● **What you are asked to do**
Using the line that contains "functional: DFT-LDA" as the first line and the last line of the data as the final one, give every line in that range again exactly.

● **Given data**
Simulation summary

* higher manganese silicide Mn4Si7: DFT-r2SCAN ΔH_f -0.24 eV atom⁻¹; vs measured: formation enthalpy = -308.5 kJ/mol (298 K)
* CdZn2BeTe4 (No. 82): G0W0@r²SCAN (with r²SCAN's spin-orbit coupling added) computed min. direct gap (G0W0, incl. SOC) 2.51 eV, computed E_g,dir − E_g (G0W0+SOC) 0.00 eV
* Ac6AsS5 (No. 164): DFT-r2SCAN bulk elastic modulus 75 GPa
* Ag2BiCu4O8 (Cmmm): DFT-r2SCAN mass density 6.90 g cm⁻³, energy relative to competing phases 86 meV atom⁻¹, cohesive energy E_c 3.71 eV atom⁻¹, N(E_F) 0.25 per eV per atom
* Ba3Nb8O11F2 (No. 139): DFT-r2SCAN weighted surface energy of the Wulff shape 0.57 J/m^2, area fraction of the dominant facet family in the Wulff shape 66 %, flatness of the equilibrium crystal shape 4.06, elongation of the Wulff shape 1, particle sphericity from the Wulff construction 0.65, energy of formation of a 5 nm nanocrystal -2.604 eV atom⁻¹
* ZnReO3F3 (Pmn21), (100) surface: HSE06, as a correction to r²SCAN+rVV10 HSE06 depth of the valence band maximum below the vacuum level 9.62 eV, EA (HSE06) 4.95 eV
* Cu3In(BO3)2 (No. 148): DFT-HSE06 computed smallest direct band-gap energy E_g,dir 2.25 eV, computed E_g^SOC 2.22 eV
* Li2Zn3SnS6 (No. 113): DFT-HSE06 computed energy band gap 2.99 eV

First-principles data

At the r²SCAN+rVV10 level, a MoS2 monolayer with Cl on 11.5 S sites per nm² (A = 1.40 nm² per surface cell) (remark: from a provisional projection) shows a ⟨ICOHP⟩ of Cl–Mo bonds, added Cl bound to 3 Mo of -2.28 eV and a mean Cl-Mo bond order (ICOBI) for added Cl bonded to 3 Mo of 0.33.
Computed values

[MACE-MPA-0 (machine-learned potential)] PdIr2PtGe2Si2 (Pm, #6): ΔHf = -0.53 eV per atom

First-principles data

- CdIn2GeO6 (P-6m2): PBEsol average DOS within approximately ±0.2 eV of the Fermi level 0.087 states/eV per atom
- HfZrTi₂O₈ (P2, no. 3), uniaxially strained by +1.5% along [010], zero transverse strain: mBJ calculated smallest direct gap 3.981 eV
- PbWO₄ (I4₁/amd, no. 141): PBE Debye temperature from elastic wave velocities 198.6 K
- ZrSi₅C₆ (P3m1, no. 156): PET-OMAD-S (machine-learned potential) formation energy -0.13 eV atom⁻¹
- RuO₂ (I4₁/amd, no. 141): PBEsol cell volume per atom 11.8 A^3/atom [measured: RuO2 (P42/mnm): volume 10.45 Å³/atom (diffraction)]
- ScCu₂InO₄ (C2/m, no. 12), ε_biax = +1.2% in the (100) plane: SevenNet-0 (machine-learned potential) ΔE vs. the undeformed cell 2.304 meV/atom, mean in-plane stress (negative in compression) 2.213 GPa
- LiPbBr₃ (Pm-3m, no. 221): PBEsol elastic constant C44 1.64 GPa, Hill-averaged Poisson ratio 0.362
- YSc₃O₆ (R3, no. 146): PBEsol (remark: doubtful) electron band mass 1.61 m_0
- Cu3Au-type MnPt₃: MACE-MPA-0 (machine-learned potential) cell volume per atom 15.2 A^3/atom [measured: volume 14.83 Å³/atom (diffraction)]
- GeSi₃C₃Sn (P3m1, no. 156), uniaxially strained by +1.6% along [11-20], zero transverse strain: PBE+D3(BJ) average DOS within approximately ±0.2 eV of the Fermi level 0.113 states/eV per atom, ΔE vs. the undeformed cell 2.625 meV/atom, uniaxial stress σ (positive in tension) 3.796 GPa
- AsSbSTe₂, freestanding sheet, +1.5% in-plane biaxial strain: PBEsol electron band mass 0.09 m_0
- ZrCl4 (P2/c), -1% uniaxial strain along [100]: PBE+D3(BJ) (remark: without LO-TO splitting) highest phonon wavenumber at q = 0 (without LO–TO splitting) 397 cm⁻¹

Computed values

NbWTe4, sheet, +3% uniaxial strain in its plane, at right angles to a shortest lattice vector, other dimensions held by DFT-PBE -> calculated band gap 0.00 eV
MnTe (P6$_3$/mmc, no. 194) by DFT-r2SCAN -> calculated band gap 0.00 eV [experiment: MnTe (NiAs type, P63/mmc): band gap 1.3 eV]
zinc-blende ZnSe (F-43m), +2% uniaxial strain along [111], other dimensions held by DFT-PBE -> calculated band gap 1.08 eV [experiment: unstrained ZnSe (zincblende, F-43m): band gap 2.7 eV (298 K)]
Janus SnSSe (P3m1, no. 156), +1% biaxial strain in the (0001) plane by GW (G₀W₀@PBE) -> calculated band gap 1.16 eV [experiment: SnSSe (alloy, P-3m1): band gap 1.59 eV (nanostructure, diffuse reflectance)]
As$_4$SeS (P$\bar{3}$m1, no. 164) by DFT (LDA) -> calculated band gap 0.00 eV
ReAuZn$_2$ (P4/mmm, no. 123) by LDA (VWN) -> calculated band gap 0.00 eV
B2 AgMg, on the lattice of AgCd by DFT-PBEsol -> calculated band gap 0.00 eV [experiment: unstrained AgMg (Pm-3m): band gap 0 eV (metallic, no gap)]
Sn$_6$Pb$_2$SSe$_5$Te$_2$ (Pm, no. 6) by PBE0@PBE (remark: doubtful: the k-points may have missed a band edge, or a crossing of bands) -> calculated band gap 1.73 eV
Computed values

crystal	space group	functional	formation energy per atom [eV per atom]
tetragonal cobalt iron molybdenum oxide CoFeMoO6	P42nm	r2SCAN+rVV10	-1.74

Computed values

PBEsol run on orthorhombic KNbO3, neutral O monovacancy (V_{O}) (5-fold site), supercell of 30 atoms finished: mean outward shift of the defect site's first shell of neighbours = 0.077 Å, largest shift of a host atom = 0.146 Å
PBEsol run on rock salt PbSe, (001) facet, 15.2 Å slab finished: mean distance to the nearest neighbour = 2.936 Å, distance between the film's outermost nuclei = 12.09 Å, shortest distance between two atoms = 2.886 Å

Crystal & Space group & System & Method & Result & measured \\
\hline
tetragonal Al2 Ga1 Mn2 Pb1 & #99 & in the Mn$_2$GaAl$_2$Ge lattice & PBEsol & density of states within about 0.2 eV of the Fermi energy 0.306 states/eV per atom; spin polarization P close to the Fermi level -9.94 %; highest spin moment of any atom 1.931 μB & - \\
Cu3Au-type PtNi$_3$ & - & - & LAK & magnetic moment 0.77 μ_B/atom & saturation moment per atom = 0.38 μB (Cu3Au type (L1_2), ordered, annealed, ordered; extrapolated to 0 K) \\
wurtzite indium mononitride & #186 & -0.5% isotropic strain within the (11$\bar{2}$0) plane & GFN1-xTB (tight binding) & volume per atom 17.3 Å³ per atom & unstrained InN (P63mc): volume = 15.39 Å³/atom (diffraction) \\
RuPdNi2Si4 & Pm & +2.25% uniaxial strain along [010], other dimensions held & PBEsol & density of states within about 0.2 eV of the Fermi energy 0.285 states/eV per atom; energy difference ΔE with respect to the unstrained lattice 4.402 meV/atom; axial stress under uniaxial loading (tensile positive) 4.606 GPa & - \\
First-principles data

Crystal	Space group	Case	observed	Method	net magnetization [Bohr magnetons per atom]
Fe3Ge	Fm-3m	+1% uniaxial strain along [111]	unstrained Fe3Ge (Fm-3m): saturation moment per atom = 1.323 μB (saturation magnetisation)	DFT (PBEsol)	1.29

Computed values

According to DFT (LDA), B1 ScP has a modulus of rigidity (Hill average) of 69.07 GPa, a polycrystalline Young's modulus (Hill) of 171.3 GPa, a single-crystal elastic constant C11 of 255.3 GPa, a single-crystal elastic constant C12 of 37.13 GPa, a single-crystal elastic constant C44 of 50.43 GPa and a max. Γ phonon freq. (computed cell) of 340.9 cm-1.

At the DFT-PBEsol level, Ir shows an average DOS within approximately ±0.2 eV of the Fermi level of 0.895 states/eV per atom, a Fermi velocity averaged over the Fermi surface of 8.023 10⁵ m/s, a direction-averaged Drude plasma frequency of 10.76 eV and an orientationally averaged ρλ figure of merit of 3.668 10⁻¹⁶ Ω m². Experimentally, Ir (Fm-3m) has a product of resistivity and mean free path of 3.8 10⁻¹⁶ Ω m² (film, 295 K, by Fuchs' model, Fuchs-Sondheimer fit of resistivity against thickness).

According to RPBE, ordered In0.5Al0.5P0.5As0.5 (Pmm2) has an average electron effective mass of 0.08 m0.

According to DFT-PBEsol, body-centered cubic Rb (P = 4 GPa) has a single-crystal elastic constant C44 of 4.45 GPa and a Poisson's ratio νH in the Hill approximation of 0.415. When Rb (bcc, Im-3m) at ambient pressure is measured, the C44 is 1.7 GPa (298 K) and the Poisson's ratio is 0.3.

According to DFT-PBEsol, ordered Mg0.5Hg0.5Se (P3m1) has a V/N of 27.6 Å³ per atom.

At the DFT-PBEsol level, rock-salt LaSe (Fm-3m) (biaxially strained by +1.5% in the (001) plane) shows a V/N of 28.0 Å³ per atom. In experiments on unstrained LaSe (Fm-3m), the volume is 27.60 Å³/atom (diffraction).

At the SCAN level, ZnO (biaxially strained by +2.4% in the (0001) plane) shows a calculated minimum vertical band gap of 1.186 eV. Experimentally, unstrained ZnO (P63mc) has a band gap of 3.37 eV (300 K).

According to LDA (VWN), Tl (P63/mmc) (at 2 GPa) has an average DOS within approximately ±0.2 eV of the Fermi level of 0.409 states/eV per atom and a Fermi velocity averaged over the Fermi surface of 11.53 10⁵ m/s.

According to GFN1-xTB (tight binding), Pt has a V/N of 17.3 Å³ per atom. In experiments on Pt (Fm-3m), the volume is 15.08 Å³/atom (diffraction).

At the DFT (LDA) level, MgAgSn (F-43m) shows a ΔHf of -0.23 eV atom⁻¹.

At the DFT-PBEsol level, Ge2SiC (P-4m2) (+1.5% biaxial strain in the (001) plane) shows a single-crystal elastic constant C33 of 187.3 GPa, a single-crystal elastic constant C44 of 93.22 GPa, an E_strain of 4.510 meV/atom, a mean biaxial stress (tension positive) of 2.935 GPa, a Poisson's ratio νH in the Hill approximation of 0.210 and a polycrystalline longitudinal sound velocity of 6.561 km/s.

At the GFN1-xTB (tight binding) level, ordered Al0.75In0.25P (P-43m) shows an enthalpy of mixing ΔH_mix from the F-43m end members InP and AlP of -132.3 meV/atom.

At the DFT-r2SCAN level, rock-salt NbC (Fm-3m) (P = 2.5 GPa) shows an average DOS within approximately ±0.2 eV of the Fermi level of 0.343 states/eV per atom and a Fermi velocity averaged over the Fermi surface of 8.650 10⁵ m/s.

According to DFT-r2SCAN, W2Al3 (I4/mmm) has a single-crystal elastic constant C33 of 312.8 GPa, a single-crystal elastic constant C44 of 109.1 GPa, a direction-averaged Drude plasma frequency of 4.351 eV, a basal-plane Drude plasma energy ħω_p of 4.668 eV, a ħω_p,c of 3.635 eV and an orientationally averaged ρλ figure of merit of 13.44 10⁻¹⁶ Ω m².

At the DFT (LDA) level, ZnSiN2 (R-3m) (+1.6% biaxial strain in the (0001) plane, other dimensions held) shows a calculated band gap Eg of 1.91 eV.

At the DFT-PBE level, L10 NiCu (P4/mmm) shows a V/N of 11.3 Å³ per atom.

DFT results

formula & space group & system & method & remark & result & measured \\
\hline
2H beta-gallium selenide & - & 2D form, 3-layer stack & HSE06@PBE & - & theoretical electronic band gap 1.97 eV & GaSe (P63/mmc): optical gap = 3.3 eV (nanostructure, 1 layer, cathodoluminescence) \\
Mo3Sn & - & (0001)-cut slab, ≈9 Å thick, Sn → Ga substitution at the outermost Sn sites & DFT (LDA) & - & electronic DOS in a window of about ±0.2 eV centered on the Fermi energy 0.742 states/eV per atom & - \\
half-Heusler TiNiSi & - & - & MACE-MPA-0 (machine-learned potential) & - & longitudinal acoustic velocity (polycrystalline average) 6.767 km s⁻¹; polycrystalline shear wave velocity 3.702 km s⁻¹; Debye temperature ΘD from the average sound velocity 504.7 K & - \\
sulvanite-type copper tantalum sulfide & - & - & PET-OMat-S (machine-learned potential) & - & volume per atom 21.1 Å^3/atom & - \\
W2MoS5Se & Cm & 2D form, 1 monolayer & rev-vdW-DF2 & - & theoretical electronic band gap 1.81 eV & - \\
GePbSi2C3Sn & Cm & - & DFT-PBEsol & - & volume per atom 15.7 Å^3/atom & - \\
In2GeSiO7 & Cm & neutral Ge(i), 33-atom cell, μi = μi(pure element) & DFT-PBEsol & - & E_f 3.29 eV & - \\
GaBAl6N8 & Pm & - & DFT-PBEsol & - & orientationally averaged effective hole mass (harmonic average) 0.838 m_e; maximum zone-centre vibrational frequency of the computational cell 953.2 cm-1 & - \\
Ga2S3 & R-3c & (11-20) surface, 9.3 Å film & PET-MAD-S 1.6+D3(BJ) (machine-learned potential) & - & γ_surf 0.58 J m-2 & - \\
Cd3Se2Te & P21 & S(Se) (site 1 of 2), 1 of 8 replaced & DFT (LDA) & - & theoretical E_LUMO − E_HOMO 0.173 eV & - \\
matlockite (PbFCl) & P4/nmm & neutral Vac(F), 24-atom cell, μi = μi(pure element) & SevenNet-l3i5 (machine-learned potential) & doubtful & E_f 4.07 eV & - \\
cubic spinel germanium nitride & - & - & DFT-PBE & - & εs 16.4 & Ge3N4 (phase not stated): static permittivity = 6.5 (film) \\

DFT results

BaRuSbO6 [P312]
functional: MS2
remark: doubtful: it includes the strain energy of another functional's geometry
formation energy: -1.7 eV per atom

HfH2S2 [C2/m]
functional: r2SCAN meta-GGA
remark: doubtful: it includes the strain energy of another functional's geometry
formation energy: -1.1 eV per atom

Sb3Ga2P2As3 [Cm]
functional: DFT-LDA
remark: doubtful: it includes the strain energy of another functional's geometry
formation energy: 0.1 eV per atom

Zr2As2Te [Immm]
functional: GGA-PBEsol
formation energy: -0.8 eV per atom

CdSr2H6 [I4/mmm]
functional: GGA-PBEsol
formation energy: -0.4 eV per atom

PbGe8C7 [P3m1]
functional: PET-MAD-S 1.6 (machine-learned potential)
remark: doubtful: it includes the strain energy of another functional's geometry
formation energy: 0.9 eV per atom

ZnTi4SiC2 [P-6m2]
functional: r2SCAN+SOC
formation energy: -0.8 eV per atom

Ru2CaBa3Se9 [P-3m1]
functional: MACE-MPA-0 (machine-learned potential)
formation energy: -0.9 eV per atom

● **Response to the task**
functional: DFT-LDA
remark: doubtful: it includes the strain energy of another functional's geometry
formation energy: 0.1 eV per atom

Zr2As2Te [Immm]
functional: GGA-PBEsol
formation energy: -0.8 eV per atom

CdSr2H6 [I4/mmm]
functional: GGA-PBEsol
formation energy: -0.4 eV per atom

PbGe8C7 [P3m1]
functional: PET-MAD-S 1.6 (machine-learned potential)
remark: doubtful: it includes the strain energy of another functional's geometry
formation energy: 0.9 eV per atom

ZnTi4SiC2 [P-6m2]
functional: r2SCAN+SOC
formation energy: -0.8 eV per atom

Ru2CaBa3Se9 [P-3m1]
functional: MACE-MPA-0 (machine-learned potential)
formation energy: -0.9 eV per atom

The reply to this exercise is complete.